**Supplied passage:**
4 Feb, 2011

Sub-judice or subterfuge

Writing about a sub-judice matter, does not amount to trial by media, says DR GLADSTONE A D’COSTA

Our country has been hit by an unprecedented spate of scams in recent months, each more scandalous than the other, that involves ever increasing sums of money. The media has been working overtime in its quest for “breaking news” in hot pursuit of the so-called political leaders allegedly involved in these rip-offs. On many an occasion, the journalists attempts to question them has met with a standard retort “the matter is sub-judice, so I cannot answer” thereby ducking the question. Prominent among those using this line recently, have been A Raja and S Kalmadi. One cannot help but wonder what manner of legal succour the term “sub-judice” provides to be used, so liberally and conveniently, with the sole purpose of evading embarrassing questions from the media. The term “sub-judice” literally means “under a judge” or “under consideration of a judge or court”. Section 10 of the Civil Procedure Code deals with the “Doctrine of Res Sub-Judice”.It provides that no court shall proceed with the trial of any suit, in which the matter in issue is also directly and substantially in issue in a previously instituting suit between the same parties where such suit is pending in the same or any other court in India. However, a pending suit in a foreign court doesn’t bar the courts in India, from trying a suit founded on the same cause of action.

**Your goal:**
According to the article on the term "sub-judice", which section of the Civil Procedure Code deals with the "Doctrine of Res Sub-Judice"?

**Given records:**

Relaxed structures: In3Ga2Al3As8

In In3Ga2Al3As8, one As atom in 24 (site 4 of 8) was replaced by S or Se. All runs used one cell of 48 atoms, in which the atoms and the lattice relaxed.

S substituting for As (site 4 of 8) in In3Ga2Al3As8 (Cm), 1 in 24, relaxed in r2SCAN:
48
Lattice="0.0034 -7.162 0.0006 6.2041 3.5781 0.0005 -2.0656 1.1925 26.9413" pbc="T T T"
In 2.069 -3.583 0.183
In 0 0.002 0.182
In 4.139 -0.003 0.182
As 0.001 -4.774 1.184
As 2.068 -1.194 1.177
As 4.135 2.386 1.177
Al 0.002 -4.774 3.627
Al 2.069 -1.194 3.615
Al 4.136 2.385 3.615
As 0 -2.381 4.391
As 4.133 -2.391 4.392
As 2.071 1.191 4.391
Al -0.001 -2.379 6.85
Al 4.131 -2.392 6.85
Al 2.073 1.19 6.85
As 2.054 -3.589 7.612
As -0.002 0.017 7.612
As 4.149 -0.009 7.61
Ga 2.112 -3.563 10.063
Ga 0.005 -0.046 10.062
Ga 4.105 0.017 10.063
S 0.012 -4.78 10.81
As 2.069 -1.193 10.855
As 4.134 2.384 10.855
Ga 0.007 -4.777 13.268
Ga 2.071 -1.195 13.307
Ga 4.138 2.384 13.307
As 0.003 -2.397 14.012
As 4.148 -2.386 14.013
As 2.063 1.195 14.016
In 0.005 -2.403 16.664
In 4.154 -2.385 16.664
In 2.061 1.197 16.666
As 2.081 -3.579 17.655
As 0.003 -0.011 17.655
As 4.133 0.001 17.656
Al 2.076 -3.582 20.106
Al 0.003 -0.005 20.105
Al 4.139 -0.003 20.107
As 0.005 -4.776 20.85
As 2.071 -1.196 20.859
As 4.138 2.384 20.859
In 0.006 -4.777 23.502
In 2.073 -1.197 23.508
In 4.14 2.384 23.508
As 0.004 -2.391 24.501
As 4.142 -2.39 24.502
As 2.07 1.191 24.501

S substituting for As (site 4 of 8) in In3Ga2Al3As8 (Cm), 1 in 24, relaxed in PBEsol:
48
Lattice="0.0036 -7.1471 0.001 6.1916 3.5704 0.0011 -2.0581 1.1883 26.8728" pbc="T T T"
In 2.065 -3.576 0.177
In 0 0.002 0.176
In 4.131 -0.003 0.176
As 0.001 -4.764 1.175
As 2.065 -1.191 1.165
As 4.127 2.38 1.165
Al 0.003 -4.764 3.618
Al 2.066 -1.192 3.603
Al 4.128 2.38 3.603
As 0.001 -2.375 4.375
As 4.124 -2.387 4.376
As 2.068 1.188 4.375
Al 0 -2.372 6.833
Al 4.121 -2.388 6.834
Al 2.072 1.186 6.833
As 2.05 -3.582 7.593
As -0.001 0.019 7.592
As 4.142 -0.009 7.591
Ga 2.101 -3.561 10.042
Ga 0.006 -0.036 10.041
Ga 4.108 0.01 10.041
S 0.013 -4.77 10.783
As 2.067 -1.19 10.833
As 4.127 2.378 10.833
Ga 0.009 -4.768 13.236
Ga 2.068 -1.193 13.282
Ga 4.13 2.378 13.282
As 0.004 -2.393 13.981
As 4.14 -2.381 13.982
As 2.061 1.192 13.985
In 0.007 -2.402 16.623
In 4.149 -2.381 16.624
In 2.057 1.193 16.626
As 2.08 -3.572 17.61
As 0.005 -0.014 17.609
As 4.125 -0.001 17.611
Al 2.075 -3.577 20.06
Al 0.005 -0.007 20.059
Al 4.133 -0.005 20.062
As 0.008 -4.769 20.799
As 2.07 -1.196 20.81
As 4.132 2.377 20.81
In 0.01 -4.769 23.44
In 2.072 -1.197 23.448
In 4.135 2.376 23.448
As 0.007 -2.388 24.436
As 4.138 -2.387 24.437
As 2.069 1.187 24.435

Se substituting for As (site 4 of 8) in In3Ga2Al3As8 (Cm), 1 in 24, relaxed in r2SCAN:
48
Lattice="0.0026 -7.1751 0.0006 6.2151 3.5853 0.0006 -2.0685 1.1942 26.986" pbc="T T T"
In 2.073 -3.588 0.18
In 0 0 0.179
In 4.145 -0.002 0.179
As 0.001 -4.783 1.173
As 2.072 -1.196 1.17
As 4.142 2.39 1.17
Al 0.001 -4.783 3.615
Al 2.073 -1.196 3.61
Al 4.143 2.39 3.61
As 0 -2.389 4.38
As 4.143 -2.394 4.381
As 2.072 1.195 4.38
Al 0 -2.388 6.839
Al 4.141 -2.394 6.84
Al 2.074 1.194 6.84
As 2.067 -3.591 7.597
As -0.001 0.007 7.597
As 4.148 -0.004 7.596
Ga 2.175 -3.533 10.045
Ga 0.003 -0.115 10.045
Ga 4.053 0.051 10.046
Se 0.008 -4.787 10.819
As 2.073 -1.195 10.871
As 4.142 2.389 10.871
Ga 2.074 -1.198 13.335
Ga 4.145 2.389 13.335
Ga 0.006 -4.786 13.376
As 0.002 -2.391 14.063
As 4.145 -2.395 14.063
As 2.076 1.192 14.065
In 0.005 -2.398 16.716
In 4.152 -2.394 16.717
In 2.073 1.194 16.718
As 2.078 -3.589 17.703
As 0.003 -0.004 17.702
As 4.146 -0.003 17.703
Al 2.078 -3.59 20.154
Al 0.003 -0.003 20.153
Al 4.147 -0.003 20.155
As 0.005 -4.785 20.898
As 2.075 -1.198 20.902
As 4.146 2.389 20.902
In 0.006 -4.786 23.549
In 2.077 -1.199 23.552
In 4.148 2.388 23.552
As 0.004 -2.394 24.542
As 4.149 -2.395 24.542
As 2.075 1.193 24.541

Se substituting for As (site 4 of 8) in In3Ga2Al3As8 (Cm), 1 in 24, relaxed in PBEsol:
48
Lattice="0.0032 -7.1604 0.0011 6.2028 3.5775 0.0011 -2.0612 1.1901 26.9168" pbc="T T T"
In 2.07 -3.581 0.174
In 0 0 0.173
In 4.138 -0.003 0.173
As 0.002 -4.773 1.162
As 2.069 -1.193 1.159
As 4.134 2.385 1.159
Al 0.002 -4.773 3.604
Al 2.069 -1.194 3.598
Al 4.136 2.385 3.598
As 0.001 -2.383 4.363
As 4.135 -2.389 4.364
As 2.069 1.192 4.363
Al 0 -2.38 6.821
Al 4.132 -2.39 6.822
Al 2.072 1.19 6.822
As 2.062 -3.584 7.577
As -0.001 0.009 7.576
As 4.142 -0.004 7.576
Ga 2.166 -3.531 10.023
Ga 0.004 -0.108 10.022
Ga 4.055 0.045 10.023
Se 0.011 -4.778 10.794
As 2.071 -1.192 10.85
As 4.135 2.383 10.85
Ga 0.008 -4.777 13.346
Ga 2.072 -1.196 13.31
Ga 4.138 2.383 13.31
As 0.004 -2.386 14.032
As 4.138 -2.391 14.034
As 2.074 1.189 14.035
In 0.007 -2.395 16.676
In 4.147 -2.391 16.677
In 2.071 1.19 16.677
As 2.077 -3.584 17.657
As 0.005 -0.006 17.656
As 4.14 -0.004 17.658
Al 2.077 -3.584 20.108
Al 0.006 -0.006 20.107
Al 4.141 -0.005 20.109
As 0.008 -4.778 20.847
As 2.074 -1.198 20.852
As 4.14 2.382 20.852
In 0.01 -4.778 23.488
In 2.076 -1.199 23.492
In 4.143 2.38 23.492
As 0.007 -2.392 24.476
As 4.145 -2.392 24.477
As 2.074 1.189 24.475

**Exercise answer:**
Section 10